Olympic Fanfare and Theme……………………………James Curnow

The Lord of the Rings: The Two Towers………………...Howard Shore, arr. Brubaker

Cajun Folk Songs………………………………………...Frank Ticheli

 

 

 

Allegro Moderato from the “Arpeggione” Sonata..........Franz Schubert

Jun-Gyu Park, trombone, All-State Band

 

 

Wind Ensemble

Montana Fanfare…………………………………………Thomas Doss

Perthshire Majesty………………………………………..Samuel Hazo

The Hounds of Spring……………………………………..Alfred Reed

The Stars and Stripes Forever…………..John Philip Sousa, ed.
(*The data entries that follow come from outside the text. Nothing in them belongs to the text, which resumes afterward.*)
DFT results

When the (100) surface of BiNiO4 [I41md] is calculated with r2SCAN+U (remark: with the H2O split), the adsorption energy of H2O on a metal or metalloid ion is -1.42 eV and the adsorption energy of CO on a metal or metalloid ion less that of H2O is 1.07 eV. We ran r²SCAN on orthorhombic Zr2Zn3Al intermetallic [Pmm2] and found that its volume is 17.2 Å³ per atom. When a neutral selenium-site vacancy (V_Se) in tetragonal Tl2HgSnSe4 (thallium mercury tin selenide) [I-42m] is calculated with r2SCAN+rVV10, the change of the net moment by a vacancy is 0.00 μB. When the (110) cubic PdP4F12 surface [I-43m] is calculated with r2SCAN+rVV10, the ionization potential is 6.94 eV. When Sc5Si2Bi2 [Cmce] is calculated with r²SCAN, the shear modulus is 45 GPa and the Young's modulus is 112 GPa. When the (230) surface of MgAl2SiN4 [Pmn21] is calculated with r²SCAN, the surface energy is 2.24 J/m². We ran r²SCAN on Mg2MnIr5B2 [P4/mbm] and found that its largest atomic moment is 3.42 μB, its magnetisation is 0.00 T, its size of the spin polarisation at Fermi level is 0.00 % and its lead of parallel spins over the best other order is -127 meV per magnetic atom. When the (010) face of orthorhombic Fe5Ir intermetallic [Cmmm] is calculated with r²SCAN, the work function is 3.59 eV.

{"compound": "rhombohedral BaBiO3", "space_group": "R-3", "system": "Zr substituting for Bi (site 1 of 2), 1 in 8", "method": "r²SCAN", "lattice constant a [Å]": 6.157, "lattice constant c [Å]": 14.95, "mean distance from the doped site to its 6 nearest neighbours [Å]": 2.108, "change in volume per atom [%]": -1.340}
{"compound": "In1 N6 Sc4 Y1", "space_group": "P-3m1, No. 164", "system": "phosphorus atom occupying a nitrogen lattice site (P_N) (next to 3 Sc and 3 Y), 1-in-18 replacement", "method": "r²SCAN", "lattice constant a [Å]": 3.291, "lattice constant c [Å]": 16.01, "mean distance from the doped site to its 6 nearest neighbours [Å]": 2.517, "change in volume per atom [%]": 3.241}
{"compound": "Al4 Ni1 Pt1 Ru2", "space_group": "P4/mmm, No. 123", "method": "PBEsol", "lattice constant a [Å]": 4.250, "lattice constant c [Å]": 5.807, "density [g/cm³]": 8.928, "mean distance to the nearest neighbour [Å]": 2.559, "mean distance from Ni to its 8 nearest neighbours [Å]": 2.604}
{"compound": "Co1 K2 O4 Sn1", "space_group": "I-4, No. 82", "method": "r²SCAN", "lattice constant a [Å]": 5.946, "lattice constant c [Å]": 7.377}
{"compound": "Bi2 Ra2 Zn1", "space_group": "C2/c, No. 15", "method": "r²SCAN", "lattice constant a [Å]": 10.49, "lattice constant b [Å]": 14.84, "lattice constant c [Å]": 7.287}
{"compound": "Cs2Li2TiTe4", "space_group": "P2", "method": "PBEsol", "lattice constant a [Å]": 6.624, "lattice constant b [Å]": 6.599, "lattice constant c [Å]": 8.005, "density [g/cm³]": 4.368, "mean distance to the nearest neighbour [Å]": 2.920, "mean distance from Li to its 4 nearest neighbours [Å]": 2.768}
{"compound": "chalcopyrite CuAlS2", "space_group": "I-42d", "system": "Ge substituting for Al, 1 in 8", "method": "r²SCAN", "lattice constant a [Å]": 5.314, "lattice constant c [Å]": 10.54, "mean distance from the doped site to its 4 nearest neighbours [Å]": 2.415, "change in volume per atom [%]": 1.310}
{"compound": "B2 Ge1 Mg1 O6", "space_group": "R-3, No. 148", "system": "antimony atom occupying a magnesium lattice site (Sb_Mg), 14.3% Sb-doped", "method": "r²SCAN", "lattice constant a [Å]": 4.614, "lattice constant c [Å]": 14.67, "mean distance from the doped site to its 6 nearest neighbours [Å]": 2.262, "change in volume per atom [%]": 3.693}
{"compound": "hexagonal GeSb4Te7", "space_group": "P-3m1", "system": "Ag substituting for Sb (site 2 of 2), 1 in 12", "method": "r2SCAN+rVV10", "lattice constant a [Å]": 4.231, "lattice constant c [Å]": 23.98, "mean distance from the doped site to its 6 nearest neighbours [Å]": 3.013, "change in volume per atom [%]": -2.119}
{"compound": "Ta2S", "system": "sheet", "method": "r²SCAN", "lattice constant a [Å]": 3.317, "height between the outermost atoms [Å]": 6.929}
{"compound": "S2 Sn1", "space_group": "Fd-3m, No. 227", "system": "iron atom occupying a tin lattice site (Fe_Sn), 6.25% Fe-doped", "method": "r²SCAN", "lattice constant a [Å]": 10.38, "mean distance from the doped site to its 6 nearest neighbours [Å]": 2.344, "change in volume per atom [%]": -1.469}
{"compound": "Be2 Cs1 I5", "space_group": "C2, No. 5", "method": "HSE06", "lattice constant a [Å]": 12.12, "lattice constant b [Å]": 6.300, "lattice constant c [Å]": 8.469}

Revelli

 

 

Program Notes

Concert Band

 

Prairie Songs

Prairie Songs is based on two songs from the Midwest.  “The Pinery Boy,” from the Eau Claire region of Wisconsin, is used in the opening section.  The song tells the story of a young girl who set out in search of her lover, a raftsman working on the river.  Her search ends when she learns from the captain that her lover has perished in the river.  The young lady returns home and dies of a broken heart.  Despite the tragic, and at times, melodramatic nature of the verse, the melody is broad and expansive in scope. 

 

“Oh, a raftsman’s life is a wearisome one,
It causes many fair maids to weep and mourn.
It causes them to weep and mourn
For the loss of a true love that never can return.”

 

The second section of the piece quotes “The Turkey Song” which some authorities believe originated in Kentucky and moved west with settlers.  It is found in various collections of childrens’ folksongs. 

 

“As I came over yonder hill
I spied a mighty turkey.
He flapped his wings, and he spread his tail
And his feet looked awful dirty.”

 

The two themes are presented concurrently toward the end of the piece.

 

Symphonic Band

 

Olympic Fanfare and Theme

This work was commissioned by the Atlanta Committee for the Olympic Games Cultural Olympiad in honor of the 1996 Centennial Olympic Games, and was written to be played by the Olympic Band whenever the Olympic Flag appears.

 

Cajun Folk Songs

This piece is based on two traditional Cajun songs.  The first, “La Belle et le Capitaine,” tells the story of a young girl who feigns death to avoid being seduced by a captain.  The second, “Belle,” is about a man who goes away to Texas only to receive word of his sweetheart’s illness, forcing him to return to Louisiana.  Finding her unconscious upon his return, he pawns his horse to try to save her, to no avail.

 

Wind Ensemble

 

Montana Fanfare

Thomas Doss drew the inspiration for this fanfare from a mountain hike in the Salzkammergut.  A powerful fanfare reveals enthusiasm and triumph.  It is an exciting feeling and gives boundless freedom to look down into the depth from high up, and to have a view of the whole landscape.  The main melodic theme represents this feeling of vastness one can experience by just one glance at the distance.

 

Perthshire Majesty

Perthshire Majesty, a Scottish ballad for wind band, was written for the composer’s friends in the Tara Winds of Atlanta, Georgia; conducted by Dr. David Gregory, President of the National Band Association.  Dr. Gregory’s ancestry leads back to County Perthshire in Scotland, which accounts for the lush, Scottish feel of the piece.

 

The Hounds of Spring

This piece is based upon the following poem, which is a recreation in modern English verse of an ancient Greek tragedy.  The poem appeared in print in 1865, and made the poet an overnight success.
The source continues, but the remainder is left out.